Commemoration of International Day of the Girl Child

On 11th October, the international community commemorated the International Day of the Girl Child, under the banner “With her: a skilled Girl Force”.

The challenge for the current generation of girls is that they will be ready to enter a world of work undergoing total transformation due to innovation and automation. There is a large demand for trained qualified workers, but approximately a quarter of young people, mainly girls, are unemployed or do not go to school or receive any type of training. In the next decade, of the one thousand million young people in the labour market, 600 million will be teenage girls, and over 90% of them live in developing countries will work in unregulated or unprotected work, with low or no salary, in which abuse and exploitation is rife.

According to the UNICEF report, girls with the greatest disadvantage are those living in rural areas or with disabilities, and this group has an even lower probability of obtaining decent work. Currently many of them are not developing the capacities that will guarantee them a decent future. 10% of girls of primary school age do not attend. Many more cannot begin secondary education, and need support to develop basic capabilities in reading and maths. Transferable competences, such as self-esteem, problem-solving, teamwork and critical thought, are essential in order to prosper in a labour market in constant change.

However, many schools do not focus on “21st Century Competences”, among them science, technology, engineering and maths. Many girls do not have mentors, professional advice or the training necessary to make the transition between school and work, and those that are entrepreneurs come up against barriers that prevent their access to financial or business training.

The integrated participation of girls in the future labour market requires an examination of gender stereotypes in all professions, and the removal of a large number of systematic barriers that prevent girls from obtaining decent work.

Despite this, 600 million teenage girls in the world have the strength, creativity and energy necessary to respond to the demands from the industrial world. Girls depend on the international community to have access to the education they need. The International day of the Girl Child will this year launch activities to bring together and join up interested parties, in order to highlight the most pressing needs of girls and the opportunities that would enable them to develop skills for employability, and to also promote investment in them.

In order to train girls to be ready, the global community must quickly widen access to inclusive training and education; improve the quality of teaching and learning, taking into account the gender perspective, so that girls can develop basic, transferable, professional skills for life and work; create schools, training programmes, and opportunities for learning that are inclusive and accessible, in order to empower girls with disabilities; change gender stereotypes, social norms and subconscious prejudices, so that girls have the same academic and professional opportunities as boys; and increase the participation of girls in science, technology, engineering and maths.

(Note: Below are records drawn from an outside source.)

Computed values

We ran LDA on monoclinic ordered Zr0.25Ti0.75O2 (space group Cm, monoclinic) (+2.4% equibiaxial strain in (100)) and found that its atomic volume is 12 Å³ per atom.
We ran Stillinger-Weber (force field) on trigonal Zn5HgTe6 (space group P3m1, trigonal) and found that its lowest optical-branch frequency at the BZ center (negative for an imaginary mode) is 23.76 1/cm.
When hexagonal tungsten disulphide (space group P63/mmc, hexagonal) ((0001) biaxial strain, ε∥ = +2.4%, ε⊥ = 0) is calculated with r²SCAN+D3(BJ)-ATM, the computed bandgap is 0.8 eV. Measurements on unstrained WS2 (P63/mmc) find a band gap of 1.4 eV (indirect, bulk).
We ran PBE+D3(BJ) on ZrPtS4 (space group P2/m) (+3% uniaxial strain along [010], other dimensions held) and found that its mean distance to the closest neighbouring atom is 2.460 angstrom, its d_min(Zr–first shell) is 2.545 angstrom and its longest Zr bond length in the first coordination shell is 2.572 angstrom.
When YSc2Al2N5 (space group R3m) is calculated with PET-OMat-S (machine-learned potential), the C44 is 115.8 GPa, the isotropic Poisson ratio (VRH) is 0.251, the longitudinal wave velocity of the polycrystalline aggregate is 8.788 km s⁻¹, the transverse elastic wave velocity in the polycrystal is 5.068 km s⁻¹ and the ΘD (elastic) is 755.4 K.
When tetragonal ordered Sn0.1Si0.4Ge0.5 (space group I-4m2, tetragonal) (-2.4% equibiaxial strain in (001)) is calculated with PET-OMat-S (machine-learned potential), the strain energy Es is 10.38 meV atom⁻¹ and the average in-plane normal stress (+ tensile, − compressive) is -3.036 GPa.
When cubic Be2Cu (space group Fd-3m, cubic) (external pressure of 9 GPa) is calculated with LAK, the computed bandgap is 0.0 eV.
When rhombohedral ordered In0.8Al0.2As (space group R3m, rhombohedral) is calculated with PBE, the lattice parameter a is 4.312 angstrom, the unit-cell edge length c is 52.80 angstrom, the volumetric mass density is 5.044 g/cm³ and the mean distance to the closest neighbouring atom is 2.614 angstrom.
We ran MACE-MPA-0 (machine-learned potential) on monoclinic Cd3CuO4 (space group C2/m, monoclinic) (remark: without LO-TO splitting) and found that its highest-frequency Γ mode without LO–TO splitting is 440 1/cm.
When tetragonal HfSn3O8 (space group P-42m, tetragonal) (external pressure of 4 GPa) is calculated with LDA, the computed minimum direct band gap is 1.921 eV.
When rhombohedral ordered InGa0.5Al0.5O3 (space group R3, rhombohedral) (+3% equibiaxial strain in (0001)) is calculated with r²SCAN+D4, the conduction-band effective mass is 0.24 m_0.
When NiAl2 (space group P-3m1) (+1.5% biaxial strain in the (0001) plane) is calculated with MS2 (remark: doubtful), the mean Fermi velocity ⟨vF⟩ is 5.862 10⁵ m/s.
When hexagonal bismuth telluride chloride (space group P63mc, hexagonal) ([0001] axis strained uniaxially by +1.5%) is calculated with LDA (remark: without LO-TO splitting), the highest-frequency Γ mode without LO–TO splitting is 195 1/cm.
We ran PBEsol on ZrMo3N4 (space group P-6m2) (P3m1 order with 6% unlike pairs) and found that its formation energy is -0.8 eV/atom.
We ran r²SCAN+SOC on Ge2BiSbTe5 (space group P1) (P1 order with 67% unlike pairs) (remark: doubtful: it includes the strain energy of another functional's geometry) and found that its energy relative to the Cm ordering is -4.188 meV atom⁻¹.
We ran r2SCAN on Sc2AlN3 (space group Immm) (+0.5% biaxial strain in the (001) plane) and found that its atomic volume is 11 Å³ per atom.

{"formula": "Mn3CrAl2B4", "sg": "Cm", "xc": "PBEsol", "formation energy [eV per atom]": -0.5}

* glaserite-type Tl2MoO4 (space group P-3m1): r²SCAN magnetic moment 0.0 μ_B/atom
* MnTaOF5·4H2O (space group P21): r2SCAN+U+rVV10 (remark: the magnetic order is undecided) magnetic moment 0.2 μ_B/atom
* FeRh6B3 (space group Cm): r²SCAN magnetic moment 0.5 μ_B/atom; vs observed: FeRh6B3 (alloy, P63mc): saturation moment per atom 0.36 μB (magnetisation measurement)
* Nb₃Tc₂ (space group P4/mmm, #123): r2SCAN+rVV10 magnetic moment 0.0 μ_B/atom
* double perovskite Sr₂CaUO₆: r²SCAN magnetic moment 0.0 μ_B/atom
* 3R-CuGaO₂: r2SCAN+U magnetic moment 0.0 μ_B/atom
* Ti₅Si₄ (space group Pnma, #62): r²SCAN magnetic moment 0.0 μ_B/atom
* tetragonal CuCr₂O₄ (space group I4₁/amd, #141): r2SCAN+U+rVV10 (remark: the magnetic order is undecided) magnetic moment 0.7 μ_B/atom; vs observed: saturation moment per atom 0.071 μB (tetragonally distorted normal spinel)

Computed values

Formula; Space group; System; Theory; Remark; Result; experiment
In2BiSbSe4; C2/m; -; PBEsol; -; "calculated density 6.836 g/cc; mean nearest-neighbour distance 2.947 Å; lattice constant a 14.19 Å; unit-cell edge length b 4.192 Å; cell length c 7.260 Å; angle β between the conventional lattice vectors a and c 99.79 °"; -
W6ReMo intermetallic; P2/m; superlattice with 2/2 periodicity; revPBE; -; computed band gap 0.00 eV; -
SnSeTe; -; sheet; PBE; -; density of states within about 0.2 eV of the Fermi energy 0.409 states/eV per atom; -
rock-salt AgCl; Fm-3m; -; PBEsol; -; static k value 12.4; static permittivity 11.2 (293 K, at 10 kHz)
NbTaO4F2; P4/mmm; superlattice with 1/1 periodicity; GW (G0W0@PBE); -; computed band gap 2.47 eV; -
strontium zinc nitride (SrZn2N2); P-3m1; -; PBE; -; directional harmonic mean hole mass ⟨1/mh*⟩⁻¹ 0.195 mₑ; -
LuScPBi; P2/m; superlattice with 1/1 periodicity; PET-OMat-S (machine-learned potential); -; volume per atom 23.9 Å³ per atom; -
gallium selenide (GaSe); -; free-standing 2D crystal, 2L, θ = 180°, Se-over-hollow registry; r2SCAN+D3(BJ); -; "lattice constant a 3.754 Å; mean nearest-neighbour distance 2.445 Å; height difference Δz between the highest and lowest atoms 12.76 Å; spacing d between monolayer centers in the bilayer 8.015 Å"; -
WSSe; P-6m2; -; PET-OMAD-S+D3(BJ) (machine-learned potential); -; ΔEf -0.79 eV/atom; -
Ti2ZrHfSi2Ge2; Pm; superlattice with 2/2 periodicity; r2SCAN; -; density of states within about 0.4 eV of the Fermi energy 0.338 states/eV per atom; -
WSTe; -; sheet; PBE; -; computed band gap 1.18 eV; -
HCaOCl; P6_3mc; -; r2SCAN+D3(BJ); -; electron effective mass m* 0.42 mₑ; -
cesium copper sulfide (CsCuS2); Cmcm; -; r2SCAN; doubtful; directional harmonic mean hole mass ⟨1/mh*⟩⁻¹ 2.415 mₑ; -
PbBr2; -; sheet, two layers, parallel, Br over Br; rev-vdW-DF2; -; ionization potential (IP) 7.11 eV; -
Nb2CN; Pmm2; -; r2SCAN+SOC; -; density of states within about 0.4 eV of the Fermi energy 0.506 states/eV per atom; -
FeCoPtNi intermetallic; R3m; -; PBE; -; volume per atom 12.7 Å³ per atom; -
iron bromide (FeBr2); -; free-standing 2D crystal, bilayer, parallel stacking, Br over Br; r2SCAN+rVV10; -; total magnetic moment per atom 1.33 μB/atom; -
wurtzite HgTe; P6_3mc; -; WC; -; volume per atom 34.9 Å³ per atom; HgTe (F-43m): volume 34.01 Å³/atom (diffraction)
CaBaNCl; R3m; -; PET-MAD-S 1.6+D3(BJ) (machine-learned potential); -; "Voigt–Reuss–Hill shear modulus 29.89 GPa; VRH-averaged elastic modulus E 75.17 GPa; c11 88.49 GPa; c12 31.05 GPa; c13 31.05 GPa; c33 102.4 GPa"; -
ZrTiN2; P4/nmm; 4 + 4 superlattice; PBE; -; volume per atom 11.0 Å³ per atom; -
zirconium niobium nitride (ZrNbN2); P4/mmm; -; WC; -; density of states within about 0.4 eV of the Fermi energy 0.447 states/eV per atom; -
MnFeS2O8; C2/m; 1 + 1 superlattice; PBE; -; volume per atom 12.3 Å³ per atom; -
Ru; Fm-3m; -; PET-OMAD-S (machine-learned potential); -; volume per atom 13.4 Å³ per atom; Ru (P63/mmc): volume 13.57 Å³/atom (diffraction)
SbAsSSeI2; P2_1; superlattice with 2/2 periodicity; optB88-vdW; doubtful; directional harmonic mean hole mass ⟨1/mh*⟩⁻¹ 0.521 mₑ; -
CoPd intermetallic; P-6m2; superlattice with 3/3 periodicity; PBEsol; -; total magnetic moment per atom 1.03 μB/atom; CoPd (alloy, Fm-3m): saturation moment per atom 1.165 μB (magnetic induction)
Ga2TeSe; -; free-standing 2D crystal, 2L, θ = 180°, Te-over-hollow registry; LDA; -; interlayer binding energy Eb of the two sheets 0.163 J/m²; -
PtPdGeSi; Pm; superlattice with 2/2 periodicity; r2SCAN; doubtful: it includes the strain energy of another functional's geometry; ΔEf -0.52 eV/atom; -
TaVCN; Pmm2; 2 + 2 superlattice; PBEsol; -; "calculated density 10.76 g/cc; mean nearest-neighbour distance 2.126 Å; lattice constant a 2.895 Å; unit-cell edge length b 11.04 Å; cell length c 4.983 Å; mean bond length at the N site for 6-fold coordination 2.164 Å"; -
SnZrHfSiO8; I-4m2; superlattice with 1/1 periodicity; r2SCAN; -; electron effective mass m* 0.69 mₑ; -
GeSnSSe; P4/mmm; -; LDA; -; "calculated density 5.654 g/cc; mean nearest-neighbour distance 2.787 Å; lattice constant a 3.991 Å; cell length c 5.575 Å; mean bond length at the Ge site for 6-fold coordination 2.811 Å"; -
aluminum nitride (AlN); -; -; PBEsol; -; "average electronic part of the relative permittivity 4.563; polarization-averaged long-wavelength refractive index 2.136; birefringence (ne − no) 0.054"; electronic permittivity 4.6, refractive index 2.2 (wurtzite, 300 K)
Heusler FeCo2Ge; -; -; r2SCAN; -; total magnetic moment per atom 1.50 μB/atom; saturation moment per atom 1.42 μB (polycrystal, saturation magnetisation at 5 K)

In addition to creating initiatives that support the transition of girls from school to work, and back the business initiative or offer professional guidance, learning courses or practicals; create large-scale programmes in the public and private sectors to offer girls training and the development of skills adapted to the market; facilitate access to financing and business development for female entrepreneurs; form strategic alliances with governments and private companies that take the role of creative leaders and investors, helping the train girls and integrate them within the world of work.

On the International Day of the Girl Child, we are supporting the future self-employed workers, entrepreneurs, teachers, scientists or engineers of computer programmes, so that they can acquire skills and eliminate any other gender barrier they face, in such a way that all girls may be competent.